With the continually rising global demand for STEM (science, technology, engineering and mathematics) talent, the value of humanities education has, at times, been called into question. The humanities, though often regarded as ‘soft’ subjects, are in fact just as important as ever in this digital age and as ‘marketable’ as any other ‘pragmatic’ disciplines.

One may wonder whether humanities graduates can thrive in a world with rapid economic, scientific and technological developments. Transferable skills such as (intercultural) communication and critical as well as creative thinking are highly sought after by employers in the modern workforce. Humanities students learn not only how to write; they learn how to read a variety of texts and look at them from different perspectives. They learn how to think critically and to question. They become sophisticated professionals who understand better the nature and cultures of human beings, and hence are able to find optimal solutions to complex problems in an increasingly multicultural workplace and amidst a fast-changing world. Together with a broad knowledge base, these are the skills that humanities programmes guide students to learn before they graduate.

The teaching quality, academic programme and curriculum design play a large part in an excellent education in humanities. PolyU Faculty of Humanities (FH) has gained worldwide recognition in several rankings in terms of its academic reputation, employer reputation and research impact. In the 2017 Quacquarelli Symonds World University Rankings, the subject of linguistics – the discipline to which a majority of FH staff members belong – is ranked 34th internationally while the area of arts and humanities is ranked among the top 20 universities in Asia* and 106th in the world.

FH academic and teaching team consists of a good mix of nationalities and cultural backgrounds: more than 200 staff come from all over the world including Australia, Denmark, Iran, Japan, Korea, Sweden, the US and the UK to name a few. Our highly internationalised faculty members have been awarded external competitive research funding and involved in collaborative projects with international partners.

The international network of FH – with partners including Corporate Communication International, Erasmus Mundus and Eurasia-Pacific Uninet – provides our students with global exposure through exchange programmes, internships and placements. The proportion of FH students engaged in outbound exchange is among the highest across PolyU departments. Not only are our programmes globally mobile, they also comprise the right balance between breadth and depth. Students are required to take up GE (general education) subjects and WIE (Work-Integrated Education) besides the discipline-specific subjects for their major study. To open more doors for students after graduation, our programmes allow curriculum space for a minor or other free electives.
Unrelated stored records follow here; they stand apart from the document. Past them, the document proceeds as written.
α-ScO(OH) [Pnma]
functional: HSE06 hybrid DFT
calculated minimum direct band gap: 6.61 eV
ρ$_{calc}$: 3.27 g cm⁻³
formation energy ΔE$_{cp}$ relative to the most competing phases: -3 meV/atom
expt.: ScO(OH) (orthorhombic, Cmcm): density 3020 kg/m³

ordered MgTe$_{0.2}$Se$_{0.8}$ [I$\bar{4}$, #82]
functional: HSE06 hybrid DFT
calculated E$_g$: 3.42 eV

GdLi$_3$Sb$_2$ [P$\bar{3}$m1, #164]
functional: r2SCAN meta-GGA
ΔE$_f$: -0.96 eV atom⁻¹

STe$_2$Y$_2$ [Fddd, #70]
functional: r2SCAN+rVV10
compression modulus: 43 GPa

Formula; Space group; System; Functional; Remark; Substitution energy [eV]
Sc3ZrGe2C2; P3m1; Hf substituting for Sc (site 1 of 3), 1 in 12; r²SCAN; -; -0.41
trigonal SnBiSe; #156; substitutional Pb impurity at the Bi site (next to 3 Bi and 3 Se), 1 out of 8; optPBE-vdW; doubtful: it includes the strain energy of another functional's geometry; 0.24
GeTiTe3; -; P substituting for Te in a sheet, 1 in 24; LDA; doubtful: it includes the strain energy of another functional's geometry; -0.39
YRhAuAg; Pmmm; Cd substituting for Ag, 1 in 8; PET-OMat-S (machine-learned potential); -; 0.17
B2 TiRu; -; substitutional Nb impurity at the Ru site, 1 out of 16; r2SCAN+D3(BJ)-ATM+SOC; doubtful: it includes the strain energy of another functional's geometry; 2.15
monoclinic ordered TaWSe3.5Te0.5; #6; substitutional Sc impurity at the Ta site (next to 5 Se and 1 Te), 1 out of 4; PET-OMat-S (machine-learned potential); doubtful: it includes the strain energy of another functional's geometry; -0.26
tetragonal ordered LaIn0.2Al0.8; #123; substitutional Tl impurity at the Al site (site 2 of 2), 1 out of 16; GGA-PBEsol; -; -0.14
delafossite PtCoO2; -; substitutional Mn impurity at the Co site, 1 out of 7; r2SCAN+rVV10; doubtful: it includes the strain energy of another functional's geometry; -0.93
Ir; I4/mmm; Sc substituting for Ir, 1 in 36; HSE; -; -2.59
rhombohedral PbCd5Se6; #146; substitutional Sb impurity at the Se site (site 2 of 4), 1 out of 24; GGA-PBEsol; -; 1.78
rhombohedral Ti2Nb4Co7; #160; substitutional Al impurity at the Ti site (15-fold site), 1 out of 8; r²SCAN; doubtful; 0.03
orthorhombic BiGaO3; #54; substitutional Cd impurity at the Bi site, 1 out of 8; LDA; doubtful: it includes the strain energy of another functional's geometry; 1.68
monoclinic HfZrTiPd4As4; #6; substitutional Sc impurity at the Zr site, 1 out of 4; r2SCAN+D3(BJ); doubtful: it includes the strain energy of another functional's geometry; -0.32
wurtzite-stannite copper zinc germanium sulfide; -; substitutional Fe impurity at the Cu site, 1 out of 8; SevenNet-l3i5 (machine-learned potential); -; 0.30
trigonal Mg2B; #164; substitutional Ga impurity at the B site, 1 out of 18; r²SCAN; -; 1.93
monoclinic HfSnSSe3; #10; substitutional Sb impurity at the Sn site (next to 2 S and 4 Se), 1 out of 4; LDA; doubtful: it includes the strain energy of another functional's geometry; 0.39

What humanities subjects teach is more important now than ever – to explore and understand the complex world and people through languages, history and culture, and to imagine and to build the future through lessons and insights drawn from the past. FH students are provided an education that encourages them to embark on a journey of transformation: to transform oneself and the world, making it a better place to live in.

*By regional filtering of Quacquarelli Symonds World University Rankings by Faculty 2017.